Data Is Plural

... is a weekly newsletter of useful/curious datasets.

2019.07.31 edition

Foreign military trainings, talk radio transcripts, patent geography, UK ministerial resignations, and Soviet space dogs.

Foreign military trainings. For nearly two decades, the US Department of Defense has released detailed tables on the foreign military units it has trained. For each training, the information describes the units trained, number of trainees, course name, start and end dates, location, cost, and more. Unfortunately, the government publishes these records only as PDFs. To make the data more accessible, Security Force Monitor, a project of the Columbia Law School Human Rights Institute, has converted the PDFs into an open, queryable database. An associated GitHub repository contains an extensive methodology, the extraction code, and the raw data. [h/t Jamon Van Den Hoek]

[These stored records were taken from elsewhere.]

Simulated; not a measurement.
{"formula": "BaPbBr2F2", "space_group": "P4mm", "property": "Bader charges", "method": {"name": "r²SCAN, with Bader's analysis of the density", "program": "our DFT code", "known_error": "In our tests on over 100 crystals, our DFT code's and VASP's mean charges of an element differed by 0.01 e in the median, and by about 0.3 e at most, in perchlorates, where our DFT code's match a calculation with all the electrons."}, "notes": ["Sites are numbered by element in the order of the structure's list, and are given only where an element's atoms differ by 0.05 e or more.", "A Bader charge is not an oxidation state: in a salt it's usually smaller, and in an alloy it also counts how the atoms share the space.", "Our own script averages the atoms' charges, and gives any maximum of the density on a bond between two like atoms of a non-metal or metalloid to those atoms.", "The values leave out spin–orbit coupling.", "The remaining notes are on the crystal's structure and ground state.", "Without spin–orbit coupling, the gap in r²SCAN of a halide of Tl or Pb is typically about 10% too narrow.", "With spin–orbit coupling a gap in r²SCAN is usually too narrow, so it needn't be nearer the real one than the gap without."], "structure": {"cell": {"a": 4.368, "c": 7.506}, "sites": [["Ba", "1a", 0, 0, 0], ["Pb", "1b", 0.5, 0.5, 0.383], ["Br", "1a", 0, 0, 0.5318], ["Br", "1b", 0.5, 0.5, 0.83], ["F", "2c", 0.5, 0, 0.1971]], "relaxed_in": "r²SCAN", "starting_structure": "a calculated one from the Open Quantum Materials Database"}, "values": {"mean_charges_e": {"Ba": 1.64, "Pb": 1.47, "Br": -0.72, "F": -0.83}, "charges_of_unlike_sites_e": {"Br1": -0.68, "Br2": -0.76}, "mean_basin_volumes_Å3": {"Ba": 24.0, "Pb": 22.4, "Br": 34.5, "F": 13.9}}, "ground_state": {"method": "r²SCAN", "program": "our DFT code", "energy_above_hull_meV_per_atom": 15, "magnetic_order": "none"}, "run_times": {"this_property": ["Our DFT code, r²SCAN single point with Bader charges (6 atoms, 294 k-points): 11 s on 4 vCPUs (Intel Xeon)."]}}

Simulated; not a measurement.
{"formula": "Ba5SnTe6", "space_group": "C2/m", "property": "band gap under pressure", "method": {"name": "r²SCAN+rVV10, from cells of slightly less and more volume with the shape and atoms relaxed, at 0 K", "program": "dft", "known_error": "In our tests of r²SCAN on nine mostly stiff crystals without moments, the gap's dE/d ln V was on average 1.0 eV from the measured one and its dE/dP 7 meV per GPa, though a soft crystal's error per GPa can be many times that."}, "notes": ["The slopes leave out spin–orbit coupling, which can change them.", "The remaining notes are on the crystal's structure and ground state.", "The gap in r²SCAN+rVV10 is typically 20 to 30% too narrow, by our tests.", "With spin–orbit coupling a gap in r²SCAN+rVV10 is usually too narrow, so it needn't be nearer the real one than the gap without."], "values": {"gap_slope_with_pressure_meV_per_GPa": -93.3, "gap_slope_with_log_volume_eV": 3.15, "least_direct_gap_slope_with_log_volume_eV": 3.01, "hydrostatic_bulk_modulus_GPa": 33.8}, "structure": {"cell": {"a": 8.472, "b": 14.67, "c": 8.472, "beta": 109.51}, "sites": [["Ba", "2a", 0, 0, 0], ["Ba", "4g", 0, 0.3315, 0], ["Ba", "4h", 0, 0.1661, 0.5], ["Sn", "2d", 0, 0.5, 0.5], ["Te", "4i", 0.2618, 0, 0.7429], ["Te", "8j", 0.2403, 0.34, 0.7414]], "relaxed_in": "r²SCAN+rVV10", "starting_structure": "a calculated one from the Alexandria database"}, "ground_state": {"method": "r²SCAN+rVV10", "program": "dft", "energy_above_hull_meV_per_atom": 37, "band_gap_eV": 1.96, "band_gap_with_spin_orbit_eV": 1.83, "magnetic_order": "none"}, "notes_on_the_results": {"notes": ["With 2% less and more volume (steps of 0.02 in ln V), and the shape and atoms relaxed, the pressure changes by +0.70 and −0.65 GPa, which is a bulk modulus of 33.8 GPa. Each 1% of volume changes a by 0.34%, b by 0.34% and c by 0.33%, and the angles too.", "The r²SCAN+rVV10 gap changes by −65 meV when squeezed and by +61 meV when stretched, so dE/d ln V is 3.15 eV and dE/dP is −93.3 meV per GPa.", "The least direct gap changes by −62 meV when squeezed and by +58 meV when stretched, so its dE/d ln V is 3.01 eV and its dE/dP is −89.1 meV per GPa."]}, "run_times": {"this_property": ["r²SCAN+rVV10 relaxation in a fixed cell, 7 runs (12 atoms, 84 k-points): from 14 s (1 step) to 42 s (3 steps) on 16 vCPUs (AMD EPYC), summing to 3.1 min.", "r²SCAN+rVV10 single point with band energies, 3 runs (12 atoms, 3×3×3 k-mesh, bands at 31 k-points): 10 to 13 s each on 16 vCPUs (AMD EPYC), summing to 33 s.", "Together these used 58 vCPU-minutes."]}}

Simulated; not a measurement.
{"formula": "PbInSe2Br", "space_group": "P2_1/m", "property": "Bader charges", "method": {"name": "r²SCAN+rVV10, with Bader's analysis of the density", "program": "our DFT code", "known_error": "In our tests on over 100 crystals, our DFT code's and VASP's mean charges of an element differed by 0.01 e in the median, and by about 0.3 e at most, in perchlorates, where our DFT code's match a calculation with all the electrons."}, "notes": ["A Bader charge is not an oxidation state: in a salt it's usually smaller, and in an alloy it also counts how the atoms share the space.", "Our own script averages the atoms' charges, and gives any maximum of the density on a bond between two like atoms of a non-metal or metalloid to those atoms.", "The values leave out spin–orbit coupling."], "caution": "The crystal's structure or ground state is in some doubt; see the notes after the results.", "structure": {"cell": {"a": 6.434, "b": 5.83, "c": 8.206, "beta": 97.36}, "sites": [["Pb", "2e", 0.255, 0.25, 0.4092], ["In", "2e", 0.0782, 0.25, 0.8526], ["Se", "2e", 0.8726, 0.25, 0.5606], ["Se", "2e", 0.933, 0.25, 0.1288], ["Br", "2e", 0.4661, 0.25, 0.8057]], "relaxed_in": "r²SCAN+rVV10", "starting_structure": "a calculated one from the Alexandria database"}, "values": {"mean_charges_e": {"Pb": 0.97, "In": 1.23, "Se": -0.81, "Br": -0.59}, "mean_basin_volumes_Å3": {"Pb": 29.6, "In": 18.8, "Se": 32.1, "Br": 39.4}}, "ground_state": {"method": "r²SCAN+rVV10", "program": "our DFT code", "energy_above_hull_meV_per_atom": 72, "magnetic_order": "none"}, "notes_on_the_results": {"notes": ["The remaining notes are on the crystal's structure and ground state.", "Spin–orbit coupling narrows the gap in r²SCAN+rVV10 little, if at all. In our tests on such compounds of Pb, Bi or Po, that gap was typically 20 to 30% narrower than HSE06's, which may itself be too wide."]}, "run_times": {"this_property": ["Our DFT code, r²SCAN+rVV10 single point with Bader charges (10 atoms, 150 k-points): 18 s on 16 vCPUs (Intel Xeon)."]}}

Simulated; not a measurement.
{"formula": "K3Ce2PaSe6", "space_group": "C2/m", "property": "band gap", "method": {"name": "HSE06, without phonons or spin–orbit coupling", "program": "dft", "known_error": "In our tests HSE06 left no gap in two magnets that are measured to have one of about 1 eV or more."}, "notes": ["The calculation keeps the crystal's symmetry, so it could miss a gap that needs orbitals or charges to order, or atoms to pair.", "The remaining notes are on the crystal's structure and ground state.", "Few compounds of Pa have been made, so a missing competing phase is likelier than usual.", "r²SCAN leaves the 4f electron of trivalent Ce at the Fermi level, which can make an insulator a metal. A partly filled 4f shell has several states in r²SCAN, and a calculation can end in one that is up to 0.1 eV per atom above the lowest.", "A partly filled 5f shell has several states in r²SCAN, and a calculation can end in one that is up to 0.1 eV per atom above the lowest, with another gap and another ranking of the magnetic orders.", "r²SCAN puts the filled 5f levels of protactinium too high and the empty ones too low, which can close a gap, and then makes its magnetic order unreliable.", "r²SCAN+rVV10 can give a metal moments that are too large, or that the real one lacks, and can choose the wrong order."], "caution": "The crystal's structure or ground state is in some doubt; see the notes after the results.", "values": {"band_gap_eV": 0.0}, "structure": {"cell": {"a": 7.503, "b": 12.987, "c": 7.963, "beta": 108.32}, "sites": [["K", "2a", 0, 0, 0], ["K", "4g", 0, 0.3315, 0], ["Ce", "4h", 0, 0.1672, 0.5], ["Pa", "2d", 0, 0.5, 0.5], ["Se", "4i", 0.2461, 0, 0.7143], ["Se", "8j", 0.2344, 0.3378, 0.7152]], "relaxed_in": "r²SCAN+rVV10", "starting_structure": "a calculated one from the Alexandria database"}, "ground_state": {"method": "r²SCAN+rVV10", "program": "dft", "energy_above_hull_meV_per_atom": 19, "band_gap_eV": 0.0, "band_gap_with_spin_orbit_eV": 0.0, "magnetic_order": "ferromagnetic", "kind_of_order_is_decided_in_this_method": false}, "notes_on_the_results": {"notes": ["It isn't counted as a half-metal in HSE06: the minority spin has a gap of 3.20 eV, but the Fermi level lies at or beyond its upper edge.", "The remaining notes are on the crystal's structure and ground state.", "The ground state's moments on protactinium are the spins alone, without the orbital moments that spin–orbit coupling brings. The real moments on protactinium, and their order, may be quite different, or they may vanish.", "The magnetic order is undecided, since an order that lay near or below parallel spins in rougher runs has no final run on this structure.", "A distortion to a lower symmetry shifts atoms by up to 0.02 Å, which is averaged out in the structure that is given.", "Spin–orbit coupling takes the ground state's density of states at the Fermi level from 0.52 to 0.63 per eV per atom."]}, "run_times": {"this_property": ["HSE06 single point with band energies, 2 runs (12 atoms, 48 k-points, bands at 10 k-points, spin-polarised): 18 min to 1.9 h each on 32 vCPUs (Intel Xeon).", "PBEsol+U single point, 3 runs (12 atoms, 8 k-points, spin-polarised): 34 s to 12 min each on 4 vCPUs (Intel Xeon), summing to 15 min.", "PBEsol+U search for the lowest filling of the orbitals (12 atoms, 8 k-points, spin-polarised, light settings): 2.3 min on 4 vCPUs (Intel Xeon).", "Together these used 72 vCPU-hours."]}}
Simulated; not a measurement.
{"formula": "La2RuSi3", "space_group": "Fmmm", "property": "Bader charges", "method": {"name": "r²SCAN, with Bader's analysis of the density", "program": "our DFT code", "known_error": "In our tests on over 100 crystals, our DFT code's and VASP's mean charges of an element differed by 0.01 e in the median, and by about 0.3 e at most, in perchlorates, where our DFT code's match a calculation with all the electrons."}, "notes": ["Sites are numbered by element in the order of the structure's list, and are given only where an element's atoms differ by 0.05 e or more.", "A Bader charge is not an oxidation state: in a salt it's usually smaller, and in an alloy it also counts how the atoms share the space.", "Our own script averages the atoms' charges, and gives any maximum of the density on a bond between two like atoms of a non-metal or metalloid to those atoms.", "Electrons between the atoms, as in an electride, count as an atom's unless the density has a maximum there."], "values": {"mean_charges_e": {"La": 1.51, "Ru": -1.19, "Si": -0.61}, "charges_of_unlike_sites_e": {"Si1": -0.56, "Si2": -0.64}, "mean_basin_volumes_Å3": {"La": 21.9, "Ru": 23.9, "Si": 21.0}}, "structure": {"cell": {"a": 8.357, "b": 8.729, "c": 14.355}, "sites": [["La", "8f", 0.25, 0.25, 0.25], ["La", "8h", 0, 0.2418, 0], ["Ru", "8i", 0, 0, 0.1664], ["Si", "8i", 0, 0, 0.3322], ["Si", "16n", 0.2505, 0, 0.4156]], "relaxed_in": "r²SCAN", "starting_structure": "a calculated one from the Alexandria database"}, "ground_state": {"method": "r²SCAN", "program": "our DFT code", "energy_above_hull_meV_per_atom": 86, "magnetic_order": "none"}, "run_times": {"this_property": ["Our DFT code, r²SCAN single point with Bader charges (12 atoms, 360 k-points): 12 s on 16 vCPUs (AMD EPYC)."]}}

Talk radio transcripts. A team of researchers at the MIT Media Lab has built a corpus of machine-generated transcriptions from 284,000 hours of talk radio. The transcripts capture approximately 2.8 billion words from 50 semi-randomly selected stations, and include metadata, such as the program name, the speaker’s (guessed) gender, and whether the speaker seemed to be in the studio or on the phone. [h/t Lynn Cherny]

Patent geography. Researchers at two Swiss universities have created a dataset of inventors’ and applicants’ locations listed in 18.8 million patents filed between 1980 and 2014. The locations, which span 46 countries, are specified both by their geographic coordinates as well as their administrative areas (e.g. city, state, country). [h/t Gaétan de Rassenfosse]

UK ministerial resignations. The UK Institute for Government has been updating a spreadsheet of ministers who’ve resigned since 1979, the post each one held, the reasons for resignation, and the prime minister in charge at the time. The spreadsheet, which so far contains 151 resignations through last week, includes a few methodological notes embedded as comments in the header row. [h/t Gavin Freeguard]

Soviet space dogs. Duncan Geere has compiled a database of the 48 dogs who participated in the USSR’s space program in the 1950s and 1960s. The information, which also includes details about the canines’ 42 flights, is based on Olesa Turkina’s book, Soviet Space Dogs.